Internal Mutation Ordering

Within each feature, mutations execute in the following order:

  1. Metadata edits: labels and annotations via ObjectMetaEditor
  2. Content edits: nested fields via UnstructuredContentEditor

Features are applied in registration order. Later features observe the object as modified by all previous features.

UnstructuredContentEditor

The UnstructuredContentEditor wraps the object's map[string]interface{} content and provides structured operations for setting and removing values at nested paths.

Methods

Method Signature Purpose
SetNestedField (value interface{}, fields ...string) error Set any value at a nested path
RemoveNestedField (fields ...string) Remove a field at a nested path
SetNestedString (value string, fields ...string) error Convenience for string fields
SetNestedBool (value bool, fields ...string) error Convenience for boolean fields
SetNestedInt64 (value int64, fields ...string) error Convenience for integer fields
SetNestedFloat64 (value float64, fields ...string) error Convenience for float fields
SetNestedStringMap (value map[string]string, fields ...string) error Set a string map (labels, selectors)
EnsureNestedStringMapEntry (key, value string, fields ...string) error Add/update one entry in a nested string map
RemoveNestedStringMapEntry (key string, fields ...string) error Remove one entry from a nested string map
SetNestedSlice (value []interface{}, fields ...string) error Set an entire slice
SetNestedMap (value map[string]interface{}, fields ...string) error Set an entire sub-object
Raw () map[string]interface{} Escape hatch for free-form access

Raw Escape Hatch

When the structured methods are insufficient, Raw() returns the underlying content map for direct manipulation:

m.EditContent(func(e *editors.UnstructuredContentEditor) error {
    raw := e.Raw()
    spec, ok := raw["spec"].(map[string]interface{})
    if !ok {
        spec = map[string]interface{}{}
        raw["spec"] = spec
    }
    spec["customField"] = someComplexValue
    return nil
})

Identity

The identity string is derived from the object's GVK, namespace, and name:

  • Namespaced: {group}/{version}/{kind}/{namespace}/{name}
  • Cluster-scoped: {group}/{version}/{kind}/{name}

Namespaced resources must have a non-empty namespace set on the object; Build() rejects empty namespaces.

Data Extraction

All four variants support data extraction.

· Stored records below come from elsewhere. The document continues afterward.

Estimates, from a fitted model

Here, P6$_{3}$/mmc NaSrS$_{2}$ has an ML-estimated thermal conductivity of 2.31 W/mK.
Update: AuLa(PSe$_{3}$)$_{2}$ ML-estimated bandgap is 2.3 electron volts.
Importantly, the ML-estimated rigidity of TaCo is 74 GPa.
In what follows, the ML-estimated refractive index n of Rb$_{2}$CsAlF$_{6}$ is taken as 1.4.
Panel (b): LiCu$_{2}$O$_{3}$, room-temperature ML-estimated highest phonon frequency 587 cm⁻¹.
The ML-estimated bulk modulus of Sm$_{8}$Ni$_{18}$P$_{11}$ is generally given as 147 GPa.
Typical ML-estimated Young's modulus of Fe$_{0.88}$Ni$_{0.12}$: 186 GPa
For the model, C0.94Se0.06 gets an ML-estimated band gap of 1.9 electron-volts.
Hint: Al2BaS4 has an ML-estimated room-temperature thermal conductivity of 0.029 W/(cm K).
Working with Tl$_{0.78}$Na$_{0.22}$MgF$_{3}$? Remember its ML-estimated melting point T_m is 1107 K.
<!-- Rb3NaCd2Br8 ML-estimated refractive index: 1.7 -->
Hi all, just a reminder that the ML-estimated bulk modulus B of Ga$_{3}$AgI$_{10}$ is 13.2 GPa.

# Values estimated by a neural network for known or invented materials

At the ML-r2SCAN level, a neutral O vacancy in RbAlGe3O8 (Cm) (O-rich) shows a formation energy of 4.09 eV.

At the ML-r2SCAN level, a neutral vacant ruthenium site in LiRu$_{7}$N (No. 36) (under ruthenium-rich conditions) shows a formation energy of 1.66 eV.

According to ML-r2SCAN, a neutral vacant nitrogen site in Sc$_{3}$Zr$_{2}$Nb$_{3}$N$_{8}$ (No. 67) (under nitrogen-rich conditions) has a formation energy of 2.66 eV.

At the ML-r2SCAN level, a neutral vacant carbon site in HfZr$_{2}$C$_{3}$ (No. 71) (under carbon-rich conditions) shows a formation energy of 1.03 eV.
Estimates from a network trained on simulations for materials that may not exist (not first-principles results):

We ran ML-r2SCAN meta-GGA on amorphous HfO2 covered by crystalline Mo3WPb4, with 2 interfacial O atoms per nm² (remark: a learned potential made the glass; this method failed a lab check) and found that its effective metal work function is 4.39 eV.

We ran ML-r2SCAN meta-GGA on a-Nb24.7La5.4O69.9 (remark: a learned potential made the glass) and found that its low-frequency dielectric constant is 23.4.

We ran ML-r²SCAN+rVV10 with HSE06 band edges on the cubic CdSe(100)/TiO2(110) [P42/mnm] heterointerface and found that its barrier height for holes going from the film to the substrate is 2.37 eV.

When the PbSnO3/BiAl0.25Sc0.75O3 heterojunction (substrate: La0.5Bi0.5In0.5Y0.5O3(001)) is calculated with an ML model of a dielectric-dependent hybrid + spin-orbit coupling (remark: this method failed a lab check), the barrier height for electrons going from the first layer to the second layer is 0.43 eV.

We ran ML-r2SCAN meta-GGA on B4CsH16La in Cmcm and found that its mh is 3.9 m₀.

When C4LaN3Zr6 in R3m is calculated with ML-r2SCAN meta-GGA, the formation enthalpy is -1.34 eV per atom.

We ran ML-r2SCAN meta-GGA on GaGe2N2Sn in C2/m and found that its ωp is 3.24 eV.

We ran ML-r2SCAN meta-GGA on amorphous HfO2 covered by BeSc (remark: a learned potential made the glass; this method failed a lab check) and found that its effective metal work function is 3.35 eV.

When TiPdGe deposited on AlGaAs2(001) is calculated with ML-r²SCAN with HSE06 band edges (remark: this method failed a lab check), the electron injection barrier is 0.86 eV.

When amorphous La75Zr17B8 is calculated with ML-r2SCAN meta-GGA (remark: a learned potential made the glass; the modulus is about 15% above a fully relaxed glass's), the Young's modulus (Y) is 29.9 GPa.

We ran ML-r²SCAN+rVV10 with HSE06 band edges on a substitutional silicon impurity at the phosphorus site in HgInPSe in P63/m (remark: further charges may be stable) and found that its E(1−/0) - E_VBM is 0.14 eV.

When In0.6875Al0.25Ga0.0625As0.5625P0.4375/Zn0.0625Cd0.9375S0.9375Se0.0625 on InP(001) is calculated with ML-HSE06 + spin-orbit coupling (remark: this method failed a lab check), the barrier height for electrons going from the first layer to the second layer is -0.30 eV.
{"compound": "CaMgMoO₅", "space_group": "No. 176", "method": "ML-DD-r2SCANH with spin-orbit coupling", "predicted band gap Eg [eV]": 5.73}
{"compound": "Sc3SnTe2Ir2Pd", "space_group": "R3m", "method": "ML-DFT-HSE06", "predicted band gap Eg [eV]": 0.00}
{"compound": "Sc₃VNb₃N₈", "space_group": "No. 166", "method": "ML-DFT-HSE06", "predicted band gap Eg [eV]": 0.00}
{"compound": "SrMgP₃O₂N₅", "space_group": "No. 14", "method": "ML-DFT-HSE06", "predicted band gap Eg [eV]": 5.68}
{"compound": "Cs3DyGa2O6", "space_group": "P63/mcm", "method": "ML-DFT-HSE06", "remark": "4f levels left out", "predicted band gap Eg [eV]": 4.38}
{"compound": "SrHg₂O₂Br₂", "space_group": "No. 1", "method": "ML-DFT-HSE06", "predicted band gap Eg [eV]": 3.14}
{"compound": "KNaBe₂F₆", "space_group": "No. 15", "method": "ML-DFT-HSE06", "predicted band gap Eg [eV]": 9.73}
{"compound": "MoAs4Se12", "space_group": "P-1", "method": "ML-DFT-HSE06", "predicted band gap Eg [eV]": 1.13}
{"compound": "Ca6O5F", "space_group": "C2/m", "method": "ML-DFT-HSE06", "predicted band gap Eg [eV]": 0.00}
{"compound": "ScNbF₇", "space_group": "No. 12", "method": "ML-DFT-HSE06", "predicted band gap Eg [eV]": 2.57}
{"compound": "Ga₂B₄W₃O₁₈", "space_group": "No. 1", "method": "ML-DD-RSH-CAM with spin-orbit coupling", "predicted band gap Eg [eV]": 5.78}
{"compound": "Cs12Be2SiS6O4", "space_group": "C2/c", "method": "ML-DFT-HSE06", "predicted band gap Eg [eV]": 3.31}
{"compound": "Mg15C16", "space_group": "Cm", "system": "(110) surface", "method": "ML-r2SCAN", "surface energy [J/m²]": 0.97}
{"compound": "Sr₄SbAsO", "space_group": "Cm, No. 8", "method": "ML-HSE06", "estimated band gap [eV]": 1.82}
{"compound": "Tl₂U₂O₇", "space_group": "C2/m, No. 12", "method": "ML-r2SCAN", "hole mass [m_e]": 1.76}
{"compound": "BaLaPd2O4", "space_group": "P4/mmm", "method": "ML-r2SCAN", "shear modulus [GPa]": 53}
ML estimates for real and hypothetical materials (not simulated directly).

We ran ML-r²SCAN on Ti₄Nb₁₀AlN₁₁ (No. 194) and found that its bulk resistivity at room temperature is 84 micro-ohm cm.
When the interface between PdH and InGaAs₂(001) is calculated with ML-r²SCAN, the interface energy per unit area is 0.14 J m-2.
We ran ML-r²SCAN+rVV10 with HSE06 band edges on Fm-3m CaF2(111) on F-43m CdSe(110) and found that its valence band discontinuity ΔEv (positive if higher in CaF₂) is -4.07 eV.
We ran ML-r²SCAN on the (010) surface of ordered TaW₂.₅Mo₀.₅ (No. 55) and found that its workfunction is 4.73 eV.
When Ba3Sn (Cmcm) is calculated with ML-r²SCAN, the shear elastic modulus is 9.4 GPa.
When RaHf(PO₄)₂ (No. 12) is calculated with ML-r²SCAN, the static relative permittivity is 11.4.
When PtCu₆Au₅ (No. 71) is calculated with ML-r²SCAN, the plasma frequency is 6.75 eV.
When Mg₃Ta₂N₄ (No. 194) is calculated with ML-HSE06, the predicted VBM–CBM gap is 0.67 eV.
We ran ML-HSE06+SOC on the Zn₀.₈₁₂₅Mg₀.₁₈₇₅Se/GaAs₀.₆₂₅P₀.₃₇₅ heterojunction on GaAs(001) (remark: this method failed a lab check) and found that its valence band discontinuity ΔEv (positive if higher in Zn₀.₈₁₂₅Mg₀.₁₈₇₅Se) is -0.94 eV.
We ran ML-r²SCAN on Cu₄Al₃Ge (No. 166) and found that its bulk elastic modulus is 125 GPa.
When 1L antimonene on a Nb₂CS₂ electrode is calculated with ML-r²SCAN+rVV10, the work per unit area to rigidly separate the interface is 0.30 J m-2.
When Cs2Pd2Au (R-3m) is calculated with ML-r²SCAN, the predicted VBM–CBM gap is 0.00 eV.
When glassy Fe₀.₃₉Co₀.₂₄B₀.₃₇ is calculated with ML-r²SCAN (remark: a learned potential made the glass), the ΔE_form is -0.04 eV per atom.
When Ba3CaSb2O9 (P63/mmc) is calculated with ML-HSE06, the predicted VBM–CBM gap is 5.10 eV.
We ran ML-r²SCAN+rVV10 on Si₀.₅₆Hf₀.₄₄O₂ glass (remark: a learned potential made the glass) and found that its modulus of elasticity is 84 GPa.
When β-In0.25Ga1.75O3/β-AlIn0.25Ga0.75O3 on β-Al1.25In0.5Ga0.25O3(−201) is calculated with an ML model of a dielectric-dependent hybrid+SOC (remark: this method failed a lab check), the conduction band discontinuity ΔEc (positive if higher in β-AlIn₀.₂₅Ga₀.₇₅O₃) is 0.63 eV.
We ran ML-r²SCAN+rVV10 on PdLi2F8 (C2/m) and found that its electron band mass is 9.1 m₀.
We ran ML-r²SCAN+rVV10 with HSE06 band edges on hexagonal MnSb(101̄0) deposited on cubic InP(100), coincidence cell 2 (remark: this method failed a lab check) and found that its Schottky barrier height for electrons is 0.46 eV.
We ran ML-r²SCAN on ZnSi₃O₇ (No. 62) and found that its mh* is 5.5 m₀.
When oxygen-site chlorine in C₃₈H₂₈N₂O₈ (No. 2) is calculated with ML-HSE06 (remark: further charges may be stable), the trap level Et − Ev (+1/0) is 1.37 eV.
We ran ML-r²SCAN+U+rVV10 on Ta₂MoMg₆ (No. 162) and found that its formation energy per atom is 0.12 eV per atom.
When LiPF₆ (lithium hexafluorophosphate) (No. 148) is calculated with ML-HSE06, the electronic contribution to the dielectric constant is 1.87.
We ran ML-r²SCAN on GdPd₂Ge₂ (No. 139) and found that its plasma frequency is 5.02 eV.
We ran ML-r²SCAN+rVV10 with HSE06 band edges on monolayer GaSe on Ag(111) (remark: this method failed a lab check) and found that its Schottky barrier height for electrons is 0.59 eV.
When the (100) surface of YbCu₄Ag (No. 216) is calculated with ML-r²SCAN+rVV10, the workfunction is 4.13 eV.
We ran ML-r²SCAN on the (011̄8) surface of Sc₅Zr₃N₈ (No. 166) and found that its workfunction is 2.11 eV.
When Y₂VGeB₃ (No. 187) is calculated with ML-r²SCAN, the bulk resistivity at room temperature is 53 micro-ohm cm.
When NaGe₆BTe₂Se₆ (No. 2) is calculated with ML-r²SCAN, the bulk elastic modulus is 17.3 GPa.
When bilayer Ta2Pd3Cl5 is calculated with ML-r²SCAN+rVV10 (remark: this method failed a lab check), the work of adhesion (Wad) is 0.279 J m-2.
We ran an ML model of a dielectric-dependent hybrid+SOC on the YInO₃/BaSn₀.₅Ge₀.₅O₃ heterojunction on BiLuO₃(001) (remark: this method failed a lab check) and found that its conduction band discontinuity ΔEc (positive if higher in BaSn₀.₅Ge₀.₅O₃) is -2.98 eV.
We ran ML-r²SCAN on amorphous Si61Ta22Ti17 oxynitride with 7% N (remark: a learned potential made the glass) and found that its energy of formation per atom is -2.79 eV per atom.
When Lu₂Ti₂SbO₈ (No. 2) is calculated with ML-r²SCAN+U, the shear elastic modulus is 52 GPa.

Predictions of a model fitted to DFT for real and hypothetical materials (not simulated directly):

Task: estimate the ML-r²SCAN+rVV10 result for triclinic C24H30Cu2Se4 in P-1.
Answer: energy separation between the two lowest conduction bands 0.17 eV

Q: What does ML-r²SCAN+U give for hexagonal SnNiF4 in P-62m?
A: The V/N is 13.4 Å³ per atom.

# Values estimated by a neural network for known or invented materials

crystal	method	remark	predicted Tauc optical gap [eV]
amorphous Ga70Zr30 oxide	ML-r2SCAN with HSE06's shift	a learned potential made the glass; this method failed a lab check	4.43
amorphous hafnium zinc oxide (Zn/(Hf+Zn) = 0.39)	ML-r2SCAN with HSE06's shift	a learned potential made the glass; this method failed a lab check	4.77
amorphous lanthanum germanium oxide (La0.96Ge0.04O1.52)	ML-r2SCAN with HSE06's shift	a learned potential made the glass; this method failed a lab check	4.85
amorphous HfSiON (29.9 at.% Hf, 6.1 at.% Si, 48 at.% O and 16 at.% N)	ML-r2SCAN with HSE06's shift	a learned potential made the glass; this method failed a lab check	3.99
amorphous Se-Sb-Ge (19 at.% Sb and 12 at.% Ge, balance Se)	ML-r2SCAN with HSE06's shift	a learned potential made the glass; this method failed a lab check	1.52
amorphous silicon tantalum germanium oxide (Si0.85Ta0.09Ge0.06O2.045)	ML-r2SCAN with HSE06's shift	a learned potential made the glass; this method failed a lab check	6.03
amorphous Al93Sc7 oxide	ML-r2SCAN with HSE06's shift	a learned potential made the glass; this method failed a lab check	5.85
amorphous tin lanthanum silicon oxide (La/(Sn+La+Si) = 0.31, Si/(Sn+La+Si) = 0.22)	ML-r2SCAN with HSE06's shift	a learned potential made the glass; this method failed a lab check	3.81
amorphous Ge-Se-Ga (17 at.% Se and 16 at.% Ga, balance Ge)	ML-r2SCAN with HSE06's shift	a learned potential made the glass; this method failed a lab check	0.59
amorphous tantalum zirconium oxide (Ta0.78Zr0.22O2.39)	ML-r2SCAN with HSE06's shift	a learned potential made the glass; this method failed a lab check	4.70
amorphous Ag-Ge-Te-Ga (34 at.% Ge, 19 at.% Te and 12 at.% Ga, balance Ag)	ML-r2SCAN with HSE06's shift	a learned potential made the glass; this method failed a lab check	0.46
amorphous boron lanthanum oxide (B0.6La0.4O1.5)	ML-r2SCAN with HSE06's shift	a learned potential made the glass; this method failed a lab check	6.35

{"formula": "CrIr3", "sg": "#221", "case": "Cr and Ir on each other's sites, charge: 0", "xc": "ML-r²SCAN", "total energy change on exchanging the positions of two nearby atoms [eV]": 0.99}
{"formula": "SnS", "sg": "#62", "case": "S and Sn on each other's sites, charge: 0", "xc": "ML-r2SCAN+rVV10", "total energy change on exchanging the positions of two nearby atoms [eV]": 3.72}
{"formula": "NaC4", "sg": "#71", "case": "C and Na on each other's sites, charge: 0", "xc": "ML-r²SCAN", "total energy change on exchanging the positions of two nearby atoms [eV]": 5.41}
{"formula": "LaPd2Mg", "sg": "#194", "case": "Mg and Pd on each other's sites, charge: 0", "xc": "ML-r²SCAN", "total energy change on exchanging the positions of two nearby atoms [eV]": 1.17}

Extractors receive a value copy of the reconciled object:

builder.WithDataExtractor(func(obj uns.Unstructured) error {
    ip, found, _ := uns.NestedString(obj.Object, "status", "atProvider", "ipAddress")
    if found {
        myComponent.DatabaseIP = ip
    }
    return nil
})

Guidance

  • Choose the right variant. Pick the variant matching the object's runtime behavior. If the object runs continuously and has observable health, use workload. If it depends on external assignments, use integration. If it runs to completion, use task. If it is configuration-like, use static.
  • Handlers encode your domain knowledge. Since the framework has no type information for unstructured objects, the handlers you provide are the only source of lifecycle semantics. Inspect obj.Object fields to determine status.
  • Use typed primitives when possible. Unstructured primitives trade compile-time safety for runtime flexibility. Prefer typed primitives for standard Kubernetes resources.
  • Test your handlers. Without domain-specific defaults as a safety net, handler correctness is entirely on the operator author. Write table-driven tests covering all status transitions.